A few days ago, I got a bug report for a C++ program about a weird exception involving invalid characters in a JSON format. Now getting weird stuff back from a web backend is not something totally unexpected, so my first instinct was to check whether any calls to the parser did not deal with exceptions correctly. To my surprise, they all did. So I did what I should have done right away: just try to use the feature were the client found the bug. It crashed after a couple of seconds. And what I found was a really interesting problem. It was actually the JSON encoder trying to encode a corrupted string. But how did it get corrupted?
Tick, tick, boom..
The code in question logs into a web-service and then periodically sends a keep-alive signal with the same information. Let me start by showing you some support code:
class ticker_service { public: using callable_type = std::function<void()>; using handle = std::shared_ptr<callable_type>; handle insert(callable_type fn) { auto result = std::make_shared<callable_type>( std::move(fn)); callables_.push_back(result); return result; } void remove(handle const& fn_ptr) { if (fn_ptr == nullptr) return; // just invalidate the function *fn_ptr = {}; } void tick() { auto callable_invalid = [](handle const& fn_ptr) -> bool { return !*fn_ptr; }; // erase all the 'remove()d' functions auto new_end = std::remove_if( callables_.begin(), callables_.end(), callable_invalid); callables_.erase(new_end, callables_.end()); // call the remainder for (auto const& each : callables_) (*each)(); } private: std::vector<handle> callables_; };
This is dumbed down from the real thing, but enough to demonstrate the problem. In the real code, this only runs the functions after a specific time has elapsed, and they are all in a queue. Invalidating the std::function
serves basically as “marking for deletion”, which is a common pattern for allowing deletion in queue or heap-like data structure. In this case, it just allows to mark a function for deletion in constant time, while the actual element shifting is “bundled” in the tick() function.

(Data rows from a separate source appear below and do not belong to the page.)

{"compound": "Nb3CN2", "space_group": "R32, rhombohedral", "method": "rev-vdW-DF2", "density of states within about 0.4 eV of the Fermi level [states/eV per atom]": 0.361}
{"compound": "Pd2Au8Al intermetallic", "space_group": "C2/m, monoclinic", "method": "r²SCAN", "density of states within about 0.4 eV of the Fermi level [states/eV per atom]": 0.336}
{"compound": "hafnium zirconium nitride HfZr3N", "space_group": "Pm-3m, cubic", "method": "HSE06", "density of states within about 0.4 eV of the Fermi level [states/eV per atom]": 0.661}
{"compound": "Pb4SSe2Te", "space_group": "P4/mmm, tetragonal", "method": "HSE06", "calculated widest gap near the Fermi level [eV]": 0.516, "calculated gap between filled and empty levels [eV]": 0.516}
{"compound": "lanthanum fluoroselenide (LaSeF)", "space_group": "P63/mmc, hexagonal", "system": "(11-20) surface, 6.3 Å thick layer", "method": "GGA-PBEsol", "ionization potential [eV]": 4.62}
{"compound": "Ta2WMn", "space_group": "P4/mmm", "method": "HSE06", "remark": "doubtful: it includes the strain energy of another functional's geometry", "formation energy [eV/atom]": 0.21}
{"compound": "Ge6S3SeTe2", "space_group": "P1", "system": "neutral Ge-on-S antisite (5-fold site), 24-atom cell, from the pure elements", "method": "GGA-PBEsol", "formation energy [eV]": 1.49}
{"compound": "Zr2Si", "space_group": "I4/mcm", "method": "r2SCAN+rVV10", "density of states within about 0.4 eV of the Fermi level [states/eV per atom]": 0.512}
{"compound": "barium bismuth tantalum oxide Ba2BiTaO6", "space_group": "R-3, rhombohedral", "system": "Na(Ba) center, 1/6 substitution", "method": "M06-SX", "calculated widest gap near the Fermi level [eV]": 3.015, "calculated gap between filled and empty levels [eV]": 0.934, "net spin moment of the cell [μB]": 1, "largest spin moment on one atom [μB]": 0.193, "experiment": "Ba2BiTaO6 (R-3): band gap 3.2 eV (film, 40 nm, optical absorption)"}
{"compound": "thallium monochloride (TlCl)", "space_group": "Fm-3m, cubic", "system": "(001) surface, 9.5 Å thick layer", "method": "LAK", "ionization potential [eV]": 5.92}
{"compound": "ytterbium dibromide (YbBr2)", "space_group": "Pbcn, orthorhombic", "system": "(010) surface, 8.1 Å thick layer", "method": "GGA-PBEsol", "calculated band gap [eV]": 0.61}
{"compound": "Ga3AlN4", "space_group": "Pmm2", "system": "Si substituting for N (next to 1 Al and 3 Ga), 1 in 16", "method": "r²SCAN", "net spin moment of the cell [μB]": 1, "largest spin moment on one atom [μB]": 0.240}
{"compound": "WCr", "space_group": "Pm-3m", "method": "rVV10", "density of states within about 0.4 eV of the Fermi level [states/eV per atom]": 0.553}
{"compound": "Nb6PdGa intermetallic", "space_group": "Pm-3, cubic", "method": "HSEsol", "density of states within about 0.4 eV of the Fermi level [states/eV per atom]": 1.046}
{"compound": "TaSnS2Se2", "space_group": "P-3m1, trigonal", "method": "r2SCAN+D3(BJ)", "density of states within about 0.4 eV of the Fermi level [states/eV per atom]": 0.288}
{"compound": "Ti7Sn4 intermetallic", "space_group": "C2/m, monoclinic", "method": "HISS", "density of states within about 0.4 eV of the Fermi level [states/eV per atom]": 0.604}
{"compound": "BaPt2Cd4", "space_group": "P42/mnm", "system": "Zn substituting for Cd, 1 in 16", "method": "r2SCAN+D3(BJ)", "density of states within about 0.4 eV of the Fermi level [states/eV per atom]": 0.344}
{"compound": "Sc2SiTe", "space_group": "R-3m, rhombohedral", "system": "As(Si) center, 1/7 substitution", "method": "OFR2", "density of states within about 0.4 eV of the Fermi level [states/eV per atom]": 0.218}
{"compound": "FrMnSb", "space_group": "P4/nmm", "system": "neutral Fr interstitial, 24-atom cell", "method": "GGA-PBEsol", "net spin moment of the cell [μB]": 0.997, "largest spin moment on one atom [μB]": 3.863}
{"compound": "YSc7 intermetallic", "space_group": "Fm-3m, cubic", "method": "HISS", "density of states within about 0.4 eV of the Fermi level [states/eV per atom]": 1.352}
{"compound": "SrAuAg2 intermetallic", "space_group": "R3m, rhombohedral", "system": "Mg(Ag) center (10-fold site), 1/16 substitution", "method": "PET-OMat-S (machine-learned potential)", "substitution energy [eV]": -0.08}
{"compound": "MgNi2 intermetallic", "space_group": "Fd-3m, cubic", "system": "Co(Ni) center, 1/16 substitution", "method": "r²SCAN", "remark": "doubtful", "substitution energy [eV]": 0.35}
{"compound": "Nb3WSe8", "space_group": "Cm", "method": "r²SCAN", "density of states within about 0.4 eV of the Fermi level [states/eV per atom]": 0.529}
{"compound": "zirconium titanium sulfide Zr3Ti2S10", "space_group": "P-1, triclinic", "system": "P(S) center (site 3 of 5), 1/20 substitution", "method": "r2SCAN+D3(BJ)", "lattice constant a [Å]": 3.574, "lattice constant b [Å]": 6.757, "lattice constant c [Å]": 13.62, "mean distance from the doped site to its 3 nearest neighbours [Å]": 2.575, "change in volume per atom [%]": -1.431}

First-principles data

| crystal | space group | system | expt. | theory | remark | result |
|---|---|---|---|---|---|---|
| Sr2CdSn3 | Cm, monoclinic | - | - | r2SCAN | - | density of electronic states g(E) within roughly 0.2 eV on either side of the Fermi level 0.291 states/eV per atom; Drude plasma energy ħω_p averaged over directions 2.238 eV; directionally averaged resistivity–mean free path product 53.10 10⁻¹⁶ Ω m² |
| BaSrWMoO8 | I-4, tetragonal | - | - | MGGAC | - | directional harmonic mean hole mass ⟨1/mh*⟩⁻¹ 2.902 m₀ |
| ordered CuGa0.5Al0.5 | C2/m, monoclinic | - | - | PBEsol+D3 | - | density of electronic states g(E) within roughly 0.2 eV on either side of the Fermi level 0.310 states/eV per atom; ⟨vF⟩ 8.916 10⁵ m/s |
| Lu2Ru3Pt | R-3m, rhombohedral | keeping the La2Ru3Pt lattice | - | PBEsol | without LO-TO splitting | maximum zone-center phonon frequency (no LO-TO splitting) 214 cm⁻¹ |
| Ti6GaSb | Pm-3, cubic | - | - | HSE06 | - | calculated E_gap 0.00 eV |
| BaPdInAl2 | I4mm | - | - | PBEsol | - | cell volume per atom 23.2 Å³/atom |
| Ga5N3As2 | R3m | - | - | PBEsol | - | heat of formation -0.15 eV per atom |
| Au3In | Pmmn | -0.75% biaxial strain in the (001) plane | unstrained Au3In (Pmmn): volume 17.98 Å³/atom (diffraction) | r2SCAN | - | cell volume per atom 18.3 Å³/atom |
| ZrTaSi | I4/mmm, tetragonal | - | - | r2SCAN | without LO-TO splitting | maximum zone-center phonon frequency (no LO-TO splitting) 352 cm⁻¹ |
| Pb2LaNbO6 | I4/m, tetragonal | keeping the Ba2LaNbO6 lattice | - | HSE06 | - | calculated E_gap 2.63 eV |
| scandium digermanide | Cmcm, orthorhombic | biaxial ε∥ = +2%, (001) plane | - | HSE12s | - | cell volume per atom 18.8 Å³/atom |
| PdPt2Bi2 | R-3m, rhombohedral | - | - | PET-OMat-S (machine-learned potential) | without LO-TO splitting | maximum zone-center phonon frequency (no LO-TO splitting) 149 cm⁻¹ |
| Ga2AlN2P | P3m1, trigonal | biaxial ε∥ = -1%, (11-20) plane | - | r2SCAN | - | density of electronic states g(E) within roughly 0.2 eV on either side of the Fermi level 0.052 states/eV per atom; Drude plasma energy ħω_p averaged over directions 1.562 eV; directionally averaged resistivity–mean free path product 100.4 10⁻¹⁶ Ω m²; strain energy Es 2.648 meV/atom; ⟨σ∥⟩ (tension positive) -3.139 GPa |
| Hf2NiSi2 | Immm, orthorhombic | - | - | PBEsol | - | ΘD (elastic) 438.2 K |
| Si2Sb2Te5Se | P1, triclinic | - | - | MACE-MPA-0+D3(BJ) (machine-learned potential) | - | cell volume per atom 30.2 Å³/atom |
| LaAuSn | P63/mmc | - | - | r2SCAN | - | density of electronic states g(E) within roughly 0.2 eV on either side of the Fermi level 0.442 states/eV per atom; Drude plasma energy ħω_p averaged over directions 1.668 eV; free-carrier plasma energy in the ab plane 1.955 eV; Drude plasma energy ħω_p along the c axis 0.835 eV; directionally averaged resistivity–mean free path product 88.25 10⁻¹⁶ Ω m²; product of resistivity and electron mean free path in the ab plane 66.24 10⁻¹⁶ Ω m² |
| HfTiMoAu | P4mm, tetragonal | - | - | HSE06 | - | calculated E_gap 0.00 eV |
| RbLi2ScSb2 | P-3m1, trigonal | - | - | PBEsol | - | directional harmonic mean hole mass ⟨1/mh*⟩⁻¹ 0.320 m₀; modulus of rigidity (Hill average) 20.02 GPa; Hill-averaged Young's modulus 48.89 GPa; C11 74.01 GPa; C12 19.57 GPa |
| Y2Ag | I4/mcm, tetragonal | - | - | optB88-vdW | - | calculated E_gap 0.00 eV |
| mercury(II) hexafluorosilicate | R-3, rhombohedral | - | - | AM05 | - | directional harmonic mean hole mass ⟨1/mh*⟩⁻¹ 2.422 m₀ |
| Na2CdGeSe4 | I-42m, tetragonal | - | - | PET-OMat-S (machine-learned potential) | - | B0 22 GPa |
| SrCaAu2P2 | Imm2, orthorhombic | - | - | SOGGA | - | cell volume per atom 21.1 Å³/atom |
| In3Ga5P2As6 | R3m, rhombohedral | [1-100], [0001] shear strain component = +1.2% | - | GW (G₀W₀@r2SCAN) | - | calculated E_gap 0.78 eV |
| BiTeS | C2/m, monoclinic | - | - | LDA | - | cell volume per atom 29.2 Å³/atom |
| Ba2TiMnSe6 | P-3m1, trigonal | biaxial ε∥ = +2.25%, (0001) plane | - | r2SCAN | not the ground state | cell volume per atom 27.0 Å³/atom |
| MoW3N8 | P-6m2 | - | - | optB86b-vdW | - | cell volume per atom 9.6 Å³/atom |
| ZnTiO3 | Cmc21 | - | - | r2SCAN+rVV10 | - | directional harmonic mean hole mass ⟨1/mh*⟩⁻¹ 1.837 m₀; relative total energy (R-3 phase taken as zero) 63.14 meV/atom |
| ordered Mg0.5Zn0.5O | P3m1, trigonal | under biaxial strain of +2% in the (0001) plane, other dimensions fixed | Mg0.5Zn0.5O (alloy, P63mc): band gap 4.5 eV (film) | SCAN | - | calculated smallest direct gap 2.001 eV |
| 8H-ZnS | P63mc | at 3 GPa | ZnS (8H, P63mc) at ambient pressure: band gap 3.83 eV | HSE06 | - | calculated E_gap 3.56 eV |
| strontium orthosilicate | I4/mmm, tetragonal | - | - | r2SCAN+D3(BJ) | - | static k value 16.0 |
| Ga3BP4 | Amm2, orthorhombic | - | - | PBEsol | - | polycrystalline longitudinal elastic wave velocity vl 6.711 km s⁻¹; isotropic aggregate VS 3.969 km s⁻¹; ΘD (elastic) 501.4 K |
| NH4At | Imm2, orthorhombic | - | - | N12 | - | B0 5 GPa |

Now for the code that uses this “ticker service”:
class announcer_service { public: explicit announcer_service(ticker_service& ticker) : ticker_(ticker) { } void update_presence(std::string info) { // Make sure no jobs are running ticker_.remove(job_); if (!send_web_request(info)) return; // reinsert the job job_ = ticker_.insert( [=] { update_presence(info); }); } private: ticker_service& ticker_; ticker_service::handle job_; };
The announcer service runs
ticker_service ticker; announcer_service announcer(ticker); announcer.update_presence( "hello world! this is a longer text."); ticker.tick();
A subtle change
You might be wondering where the bug is. To the best of my knowledge, there is none. And the real code corresponding to this worked like a charm for years. And I did not make any significant changes to it lately either. Or so I thought.
If I open that code in CLion, Clang-Tidy is telling me that the parameter “info” to update_presence
is only used as a reference, and I should consider turning it into one. Well, Clang-Tidy, that’s bad advice. Because that’s pretty much the change I made:
void update_presence(std::string const& info) // <--
And this makes it go boom on the second call to update_presence()
, the one from tick()
. Whew. But why?
What is happening?
It turns out, even though we are capturing everything by value, the lambda is still at fault here. Or rather, using values that are captured by the lambda after the lambda has been destroyed. And in this case, the lambda actually destroys itself in the call to ticker_service::remove()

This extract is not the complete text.